Standard UX practices for toggle switches dictate that a toggle switch in “ON” positions means something is enabled. The cascade layer toggle in 2.0 violates this and introduces significant confusion in 3 ways:
ENABLING the toggle DISABLES the feature: This is counterintuitive and requires too much thought to try and understand what is actually being enabled/disabled. On should be on, off should be off.
The “discouraged” note adds further confusion: Is it discouraged to activate the toggle or discouraged to deactivate it?

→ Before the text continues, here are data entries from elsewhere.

Relaxed structures: NiSi

A uniaxial stress strained NiSi along [110]. Positive strain is tensile. The atoms and the rest of the lattice relaxed, so that the only stress is the imposed one.

NiSi (P213), -1.5% uniaxial strain along [110], relaxed in PBE (Quantum ESPRESSO):
{"group": "P2_1", "cell": {"a": 4.485, "b": 4.559, "c": 4.493, "beta": 90.94}, "sites": [["Ni", "2a", 0.103, 0.3503, 0.8494], ["Ni", "2a", 0.3952, 0.149, 0.3479], ["Si", "2a", 0.0996, 0.8468, 0.6558], ["Si", "2a", 0.4025, 0.6539, 0.1552]]}

NiSi (P213), +1.5% uniaxial strain along [110], relaxed in PBE (Quantum ESPRESSO):
{"group": "P2_1", "cell": {"a": 4.547, "b": 4.474, "c": 4.553, "beta": 90.95}, "sites": [["Ni", "2a", 0.0968, 0.8529, 0.3541], ["Ni", "2a", 0.4021, 0.6464, 0.8518], ["Si", "2a", 0.0947, 0.3479, 0.1519], ["Si", "2a", 0.4074, 0.1528, 0.6518]]}

NiSi (P213), +3% uniaxial strain along [110], other dimensions held, relaxed in PBE (Quantum ESPRESSO):
{"group": "P2_1", "cell": {"a": 4.588, "b": 4.52, "c": 4.588, "beta": 91.69}, "sites": [["Ni", "2a", 0.0973, 0.8532, 0.3554], ["Ni", "2a", 0.4009, 0.6455, 0.8513], ["Si", "2a", 0.0955, 0.3479, 0.1524], ["Si", "2a", 0.4084, 0.1534, 0.6523]]}
Relaxed structures: NbN

In strained NbN, one N atom in 27 was replaced by C or P. All runs used one cell of 54 atoms, in which the atoms and the lattice normal to the strained plane relaxed.

C substituting for N in NbN (P-6m2), under -0.5% of biaxial strain in the (0001) plane, 1 in 27, relaxed in PBE:
{"group": "P-6m2", "cell": {"a": 8.835, "c": 8.662}, "sites": [["C", "1a", 0, 0, 0], ["N", "1c", "1/3", "2/3", 0], ["N", "1e", "2/3", "1/3", 0], ["N", "2g", 0, 0, 0.3341], ["N", "2h", "1/3", "2/3", 0.3334], ["N", "2i", "2/3", "1/3", 0.3332], ["N", "6l", 0, 0.3342, 0], ["N", "12o", 0.334, 0.0006, 0.3339], ["Nb", "3k", 0.1109, 0.5554, 0.5], ["Nb", "3k", 0.1111, 0.2222, 0.5], ["Nb", "3k", 0.4447, 0.2223, 0.5], ["Nb", "6n", 0.111, 0.5555, 0.1667], ["Nb", "6n", 0.1112, 0.2223, 0.1663], ["Nb", "6n", 0.4445, 0.2222, 0.1666]]}

P substituting for N in NbN (P-6m2), under -0.5% of biaxial strain in the (0001) plane, 1 in 27, relaxed in PBE:
{"group": "P-6m2", "cell": {"a": 8.835, "c": 8.735}, "sites": [["N", "1c", "1/3", "2/3", 0], ["N", "1e", "2/3", "1/3", 0], ["N", "2g", 0, 0, 0.3369], ["N", "2h", "1/3", "2/3", 0.334], ["N", "2i", "2/3", "1/3", 0.3323], ["N", "6l", 0.0015, 0.3364, 0], ["N", "12o", 0.336, 0.0015, 0.3354], ["Nb", "3k", 0.1108, 0.2215, 0.5], ["Nb", "3k", 0.1109, 0.5555, 0.5], ["Nb", "3k", 0.4454, 0.2227, 0.5], ["Nb", "6n", 0.1111, 0.5556, 0.1668], ["Nb", "6n", 0.1168, 0.2337, 0.1735], ["Nb", "6n", 0.4444, 0.2222, 0.1665], ["P", "1a", 0, 0, 0]]}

Reversal of toggle behavior from v1.12.4: This new toggle is in the exact same position AND has the exact same section heading (“Cascade Layer”) as 1.12.4, however the behavior is the exact opposite. 1.12.4 ENABLED the cascade layer (as expected) while 2.0 DISABLES the cascade layer. Reversing the behavior of a toggle from one version to the next creates confusion.
PROPOSED SOLUTION
Cascade layer should be active when the toggle is ON and the label should be changed to “Enable Bricks cascade layer (RECOMMENDED)”
This aligns with standard UX practices for toggle switches and clearly communicates the developer-recommended selection.
I don’t think it is best practice for every toggle label to be written as if the “on/yes” toggle is to enable a feature. I did a quick google scan and found no guidance on constructing the “yes” label for a toggle. I did find references to being clear, short, and concise. The “Disable emojis” toggle shown in wplit’s comment is such an example.
the short version is that it lowers the specificity of the default CSS that comes with Bricks so that any custom styling added by people using Bricks will always override.
The main example is people were wanting to add styles to tags…
p {
margin-bottom: 1em;
}
But were having issues overriding some Bricks default CSS, meaning they’d need to use classes or something with higher specificity to do so.